Anthony Phelan
Tony Phelan came to Oxford after a long career in German Studies at the University of Warwick: he joined what was a very new University in 1971 and found that, with its expanding campus and the arrival of a major Arts Centre, it provided a growing range of intellectual and artistic stimuli – including the Centre for Research in Philosophy and Literature and a succession of student drama productions with actors who went on to become household names. Playing in Twelfth Night (Duke), King Lear (Edgar), Troilus and Cressida (Achilles) and Webster’s White Devil (Duke Francisco), as well as work by Edward Bond (The Sea; The Worlds), Peter Barnes, David Edgar, David Hare, Snoo Wilson, and even T.S. Eliot’s Cocktail Party (Henry Harcourt O’Reilly) hugely enriched his interests in the politics of text and performance. It was a great privilege to sing in what became the Richard Dering Consort (directed by Rowland Cotterill), an ensemble of twelve voices that was among the first to use smaller forces to explore the full range of Monteverdi’s madrigals – particularly Books VII, VIII, and IX.

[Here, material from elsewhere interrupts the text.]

Within optPBE-vdW, NiAuSn6 (space group C2/m) is found to have a density of states within about 0.4 eV of the Fermi level of 0.509 states/eV per atom. A sheet of V2CdBr6 was studied in r2SCAN, where its largest spin moment on one atom equals 2.714 μB. Within r2SCAN, OsGa2 (space group Fddd) is found to have a lattice constant a of 4.718 Å, a lattice constant b of 8.257 Å and a lattice constant c of 8.705 Å. Sr3SiCl2(100) (space group Immm) (12.2 Å film) was studied in HISS, where its ionization energy equals 2.6 eV.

Dr Phelan is Emeritus Fellow in German at Keble, which he joined as Tutor in 1998, teaching German Literature in the period since 1770. He has strong interests in German Romanticism, and contributed ‘Prose Fictions of the German Romantics’ to the Cambridge Companion to German Romanticism; Reading Heinrich Heineis a major study of one of the authors most prolifically set by Lieder composers. With Joanna Neilly (St Peter’s), he’s currently working on the dissemination of German Romantic themes and structures in contemporary Latin American authors – Andrés Neuman, César Aira, and Roberto Bolaño. He has been an enthusiastic supporter of Oxford Lieder since he discovered the Festival in 2003.